Making a backup directory in the same directory with the original directory would not be a good example, that would be just stupid. Any backup directory should be placed as far as possible from the original directory, when not on a different filesystem, in which case they can have the same name.

The way how rsync handles names without trailing slashes is completely right.

The way how rsync handles trailing slashes to encode alternative behaviors might have been OK if this feature would not have been in conflict with the auto-complete feature of the shells.

For all the rsync behaviors that can be obtained by adding some "/", there are alternatives almost as simple as that.

A slight simplification in the encoding of the seldom used alternative behaviors is paid by a large complication in the typing of the frequently used behaviors, where you must always insert a backspace + space sequence after each directory name, to delete the dangerous trailing slash.


> you can rename the target directory before and after the rsync.

The problem is that the ergonomics of renaming a directory on a remote machine is vastly inferior to doing so on a local machine. Locally, you can use mv. There is no "rmv".

Even worse, rsync is from a different generation of unix utilities than cp/mv or rcp/rsh or scp/ssh. It is more "Swiss army knife" style, able to stand on its own. It shouldn't need to depend on a mythical rmv command.

Finally, I very frequently use the "copy a directory to a new name" feature, both locally and remotely. Locally, I use it to make a quick backup of a directory for emergency recovery. Remotely, syncing a local log directory to a remote "log.machine-name" is pretty common I think. Without renaming, you would do "log -> remote:machine-name", but machine-name would have to exist on the remote machine, necessitating a separate "rmkdir" command.


Great explanation! I prefer rsync to cp, etc., because of this consistency, but I never appreciated the idempotency implications.


Once I found the rsync --relative (-R) command mode and its /./ meta syntax, I no longer appreciated this trailing slash feature as a good idea on its own.

When you are worrying about idempotent re-sync of trees, I think it is so much more important to think about where the roots of the synchronization should match up between local and remote, and to make that explicit in the calling convention.

   rsync -Ra /src-only/./{a,b,c}  remote:/remote-only/./
I also think you should be writing this idempotent call in a script to presumably be reused over time, and this helps document the goal.


I didn't know about this meta-syntax, thanks - it looks very useful.

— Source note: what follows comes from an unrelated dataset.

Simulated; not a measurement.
{"formula": "PbCuNiF6", "space_group": "C2/c", "property": "electric field gradients and quadrupole couplings", "method": {"name": "r²SCAN+U (U = 3 eV on Cu and 2.4 eV on Ni)", "program": "our DFT code", "known_error": "In our tests on 74 crystals, none a known magnet or with a U, 83 quadrupole couplings lay typically 10% from the measured ones, but small ones can be far off, and in four salts with nearly degenerate d orbitals Fe's Mössbauer splittings were mostly 1.6 to 3 times too large."}, "notes": ["The gradients are for atoms at rest. Vzz is the tensor's principal value of largest size. A coupling is the size of eQVzz/h, for the isotope's tabulated quadrupole moment Q (Stone, IAEA, INDC(NDS)-0833, 2021). A site's number counts its element's sites in the structure's order.", "Spin–orbit coupling is left out, which can move the gradients at and beside Pb. In our tests it moved some heavy elements' by next to nothing, and Bi's in Bi₂Se₃ by over half.", "The gradient at Ni is less sure than the known error says. In our repeats of gradients over 0.3 × 10²¹ V/m² that passed our other checks, our DFT code's and VASP's sizes differed by over a quarter at 17 of 48 sites of Ni and 12 of 44 of Ir, against 4% of all others.", "We haven't compared a gradient at Pb with measurement, so the known error doesn't cover it.", "The gradients are those of the magnetic state, whose order, uneven filling of the orbitals or slight distortion can give a site a gradient or an asymmetry that the structure's symmetry forbids. Where it makes a site's atoms differ, the largest is given. An NQR line leaves out the hyperfine field of that order, which would split it.", "The remaining notes are on the crystal's structure and ground state.", "In our tests on five chlorides and bromides, the gap in r²SCAN with a U was up to 1.5 eV too narrow. We have tested no fluoride, whose gap may be several eV too narrow.", "r²SCAN+U can choose the wrong magnetic order, or give one to a crystal that really has none.", "Where Cu is beyond divalent, the gap and the moments can be false: r²SCAN with a U gave both to LaCuO₃, whose films are paramagnetic metals (Wang et al., arXiv:2504.07369, 2025).", "With a U, an order of the d orbitals can distort a crystal far more than it really does."], "caution": "Some of these results are doubtful; see the notes after them.", "values": {"sites": {"Pb": {"Vzz_1e21_V_per_m2": 9.28, "asymmetry": 0.99}, "Cu": {"Vzz_1e21_V_per_m2": 29.9, "asymmetry": 0.02, "Vzz_axis": "towards a neighbouring F", "isotope": "63Cu", "quadrupole_coupling_size_MHz": 159, "highest_NQR_line_MHz": 79.5}, "Ni": {"Vzz_1e21_V_per_m2": -1.42, "asymmetry": 0.21, "isotope": "61Ni", "quadrupole_coupling_size_MHz": 5.58, "highest_NQR_line_MHz": 2.81}, "F1": {"Vzz_1e21_V_per_m2": -6.51, "asymmetry": 0.34}, "F2": {"Vzz_1e21_V_per_m2": -6.35, "asymmetry": 0.26}, "F3": {"Vzz_1e21_V_per_m2": -8.05, "asymmetry": 0.61}}}, "structure": {"cell": {"a": 5.211, "b": 9.317, "c": 10.554, "beta": 91.06}, "sites": [["Pb", "4a", 0, 0, 0], ["Cu", "4e", 0, 0.3331, 0.25], ["Ni", "4e", 0, 0.6666, 0.25], ["F", "8f", 0.1376, 0.4928, 0.6452], ["F", "8f", 0.1886, 0.1847, 0.1389], ["F", "8f", 0.1922, 0.1802, 0.6504]], "relaxed_in": "r²SCAN+U (U = 3 eV on Cu and 2.4 eV on Ni)", "starting_structure": "a calculated one from the Alexandria database"}, "ground_state": {"method": "r²SCAN+U", "program": "our DFT code", "energy_above_hull_meV_per_atom": 29, "magnetic_order": "antiferromagnetic"}, "notes_on_the_results": {"notes": ["By Löwdin's projections, Cu's d orbitals hold 9.14 electrons, and dxy + dx²−y² − (dxz + dyz)/2 − dz² is +0.81, with z along the axis of Vzz. These counts move charge from anions to cations, so they compare only between sites with like neighbours, and to about 0.03 electron. A positive imbalance makes Vzz more positive, but uneven p orbitals, which aren't counted, often outweigh it.", "Where the asymmetry is near 1, Vzz's sign and axis say little.", "The remaining notes are on the crystal's structure and ground state.", "The crystal's relaxation began in space group P-31c with 18 atoms in the primitive cell, and didn't keep that symmetry.", "The electrons with a U may settle in several states, and this is the lowest that a search found in this cell."]}, "run_times": {"this_property": ["Our DFT code, r²SCAN+U single point with electric field gradients (36 atoms, 72 k-points, spin-polarised): 70 s on 16 vCPUs (Intel Xeon).", "Our DFT code, r²SCAN+U single point (36 atoms, 72 k-points, spin-polarised): 2.5 min on 16 vCPUs (Intel Xeon).", "Together these used 58 vCPU-minutes."]}}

I would have to think about how it fits in with the philosophy of the trailing slash sometime, but I don't want to hurt my head right now.


Isn't that problem also solved with the `dir/.` syntax? Adding the `.` signifies content versus the directly itself

I think it's `cp` that uses that syntax


I knew most of this but it was a great refresher and I learned a few more details! Thanks!


I think that's a failure on SCP side. It should have never allowed scp -r dir target_dir with non-existent target_dir in the first place.


I get what you are saying: cp/scp should have consistent behavior when the second arg is a directory. The "problem" operation you describe is analogous to copying plain files, though (copying contents to a new name).

I don't think having to create a target directory first is obvious, although neither is the fact that bare "cp" doesn't copy directories.

Finally, for remote copying it would be a nightmare for scp to require the destination directory to exist. To copy a directory tree to a remote server with a new name you'd need to either ssh a remote mkdir command, or add a flag to scp to specify the new name.